'Expressing moral outrage': Biden clarifies ‘Putin can't remain in power’ remark

Updated on Mar 29, 2022 03:41 AM IST

“I wasn’t then, nor am I now, articulating a policy change,” he added.

US President Joe Biden.(Reuters)
US President Joe Biden.(Reuters)
Bloomberg |

President Joe Biden he wasn’t announcing a US policy change when he said Russian President Vladimir Putin “cannot remain in power,” but was expressing his own anger about the invasion of Ukraine.

“I’m not walking anything back. The fact of the matter is I was expressing the moral outrage I felt,” Biden told reporters Monday at the White House, after he was asked if he regretted a remark that had caused alarm in some allied capitals.

“I wasn’t then, nor am I now, articulating a policy change,” he added.

The unscripted aside Saturday as he wrapped up a speech in Poland on the Ukraine invasion immediately sparked concern the president had reinforced a Kremlin narrative that US support for Kyiv is actually a pretext for overthrowing the Russian government.

Biden rejected complaints from foreign governments that his rhetoric was escalating the situation, and said the incident had not weakened the NATO alliance in any way. He also said he did not believe Putin could use his remarks to justify further action in Ukraine.

“The idea that he is going to do something outrageous because I called him for what he was and what he’s doing - I think it’s just not rational,” Biden said.

The view from European capitals was different. Leaders in France and the UK, who have sought to show solidarity with the US in opposing the Russian invasion, distanced themselves from Biden’s remark.

“We shouldn’t escalate, with words or actions,” French President Emmanuel Macron, who has been a conduit to Putin, said on French television. U.K. Education Secretary Nadhim Zahawi, the cabinet member appearing on this week’s British morning shows, said Putin’s future should be “up to the Russian people.”
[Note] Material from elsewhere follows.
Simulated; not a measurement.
{"formula": "Sc12Ni6Bi", "space_group": "Im-3", "property": "relaxed structure and formation energy", "method": {"name": "r²SCAN", "program": "dft", "known_error": "On alloys and other crystals with few anions or none in our tests, it missed measured formation enthalpies by 0.05 eV per atom and volumes by 1.5% on average. Its competing phases and elements may have used any of our builds. Put on one zero, their energies agreed within 0.13 meV per atom in nine of ten, but about one magnetic run in fifty ended in another state."}, "notes": ["A learned potential took the relaxation's first steps, and DFT finished it. No distortion of lower symmetry was looked for, except any that an order of spins or orbitals brings, so the crystal may be unstable against one.", "The values with spin–orbit coupling rest on a further run, with no atom moved. All the others leave it out.", "The hull is built from a list of measured and predicted phases of these elements, in the same method. Most of those were relaxed by a learned potential and then loosely by DFT, which in a few left the potential's cell as it was.", "In our tests the cohesive energies of 22 transition metals missed by 0.4 eV per atom on average, and a compound carries its elements' errors in proportion.", "Without spin–orbit coupling, which lowers free atoms of Tl, Pb, Bi and Po, the cohesive energy is too high.", "The states at the Fermi level are averaged over about 0.1 eV.", "The formation energy is relative to hcp Sc (ferromagnetic in r²SCAN, unlike the real metal; the moments lower that metal by about 40 meV per Sc atom), ferromagnetic fcc Ni and rhombohedral Bi.", "Our list of phases has no other structure of this formula, so none was compared."], "structure": {"cell": {"a": 9.055}, "sites": [["Sc", "24g", 0, 0.1896, 0.303], ["Ni", "12e", 0.131, 0, 0.5], ["Bi", "2a", 0, 0, 0]], "relaxed_in": "r²SCAN", "before_relaxation": {"source": "a calculated one from the Alexandria database", "space_group": "Im-3", "cell": {"a": 9.094}, "sites": [["Sc", "24g", 0, 0.1901, 0.3014], ["Ni", "12e", 0.1308, 0, 0.5], ["Bi", "2a", 0, 0, 0]]}}, "values": {"formation_energy_eV_per_atom": -0.415, "energy_above_hull_meV_per_atom": 8, "cohesive_energy_eV_per_atom": 4.55, "band_gap_eV": 0.0, "states_at_fermi_level_per_eV_per_atom": 1.05, "unenhanced_sommerfeld_coefficient_mJ_per_K2_per_mol_of_atoms": 2.47, "density_g_per_cm3": 4.92, "volume_Å3_per_atom": 19.54, "magnetic_order": "none", "formation_energy_with_spin_orbit_eV_per_atom": -0.409, "band_gap_with_spin_orbit_eV": 0.0, "states_at_fermi_level_with_spin_orbit_per_eV_per_atom": 1.05, "dimensions_of_bonding": 3, "is_polar": false, "nearest_neighbours_Å": {"Ni–Ni": 2.37, "Sc–Ni": 2.41, "Sc–Bi": 3.24}, "neighbours": {"Sc": "4 Ni (1 at 2.41, 2 at 2.75 and 1 at 3.21 Å), 1 Bi at 3.24 Å and 9 Sc (4 at 3.33, 4 at 3.40 and 1 at 3.43 Å)", "Ni": "1 Ni at 2.37 Å and 8 Sc (2 at 2.41, 4 at 2.75 and 2 at 3.21 Å)", "Bi": "12 Sc at 3.24 Å [icosahedron]"}, "lowest_mixture_of_other_formulas": [{"formula": "Sc12Ni5Bi", "space_group": "Immm", "share_of_atoms": 0.758, "formation_energy_eV_per_atom": -0.401, "structure_is_from": "Alexandria"}, {"formula": "ScNi", "space_group": "Pm-3m", "share_of_atoms": 0.21, "formation_energy_eV_per_atom": -0.466, "structure_is_from": "the Materials Project"}, {"formula": "Sc2Bi", "space_group": "P4/nmm", "share_of_atoms": 0.032, "formation_energy_eV_per_atom": -0.66, "structure_is_by_analogy": true}], "energy_above_that_mixture_meV_per_atom": 8}, "notes_on_the_results": {"notes": ["The relaxed crystal is itself among the listed phases, one from Alexandria.", "No lower state came from starting with parallel or opposed spins."]}, "run_times": {"relaxation_and_ground_state": ["The learned potential PET-OMat, first guess at the structure, which DFT may not use (19 atoms): 9 s on 4 vCPUs (AMD EPYC).", "r²SCAN single point, 16 runs: from 12 s (19 atoms, 5×5×5 k-mesh, light settings) to 2.8 min (19 atoms, 5×5×5 k-mesh, spin-polarised, light settings) on 4 vCPUs, summing to 14 min.", "r²SCAN single point, 2 runs (spin-polarised, light settings): 31 s (38 atoms, 54 k-points) and 34 s (19 atoms, 5×5×5 k-mesh) on 16 vCPUs (AMD EPYC).", "r²SCAN relaxation (19 atoms, 5×5×5 k-mesh, 5 steps): 62 s on 4 vCPUs (Intel Xeon Platinum 8259CL).", "r²SCAN single point with band energies (19 atoms, 5×5×5 k-mesh, bands at 43 k-points): 24 s on 4 vCPUs (Intel Xeon 6975P-C).", "r²SCAN single point with density of states (19 atoms, 4×4×4 k-mesh, 8×8×8 k-mesh for the density of states): 28 s on 4 vCPUs (AMD EPYC).", "r²SCAN+SOC single point with density of states (19 atoms, 4×4×4 k-mesh, 8×8×8 k-mesh for the density of states): 48 s on 16 vCPUs (AMD EPYC).", "Together these used 93 vCPU-minutes."]}}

Biden showed frustration with the reaction to his remarks, answering curtly when reporters asked if he was concerned how Putin might respond. “I don’t care what he thinks,” the president said.

White House aides said the remark was unplanned and did not represent the government’s policy, arguing that Biden’s meaning was that Putin should not be empowered to wage war against his neighbors. Biden said he didn’t think he had escalated the conflict with his remark.

“He shouldn’t remain in power, just like bad people shouldn’t continue to do bad things, but it doesn’t mean we have a fundamental policy to do anything to take Putin down in any way,” Biden said.

Asked if he would meet with Putin again, Biden didn’t rule it out but said it would depend what would come of the discussions.

The Kremlin seized on the comment. Putin spokesman Dmitry Peskov said that the Russian people decide their government and the criticism would “narrow the window of opportunity for normalizing dialogue, so much needed now, with the current U.S. administration.”

Republican lawmakers also criticized Biden over the comments, with Idaho Senator Jim Risch calling the statement a “horrendous gaffe.”

“Anytime you say, or even as he did, suggest that the policy was regime change, it’s going to cause a huge problem,” he said Sunday in a CNN interview.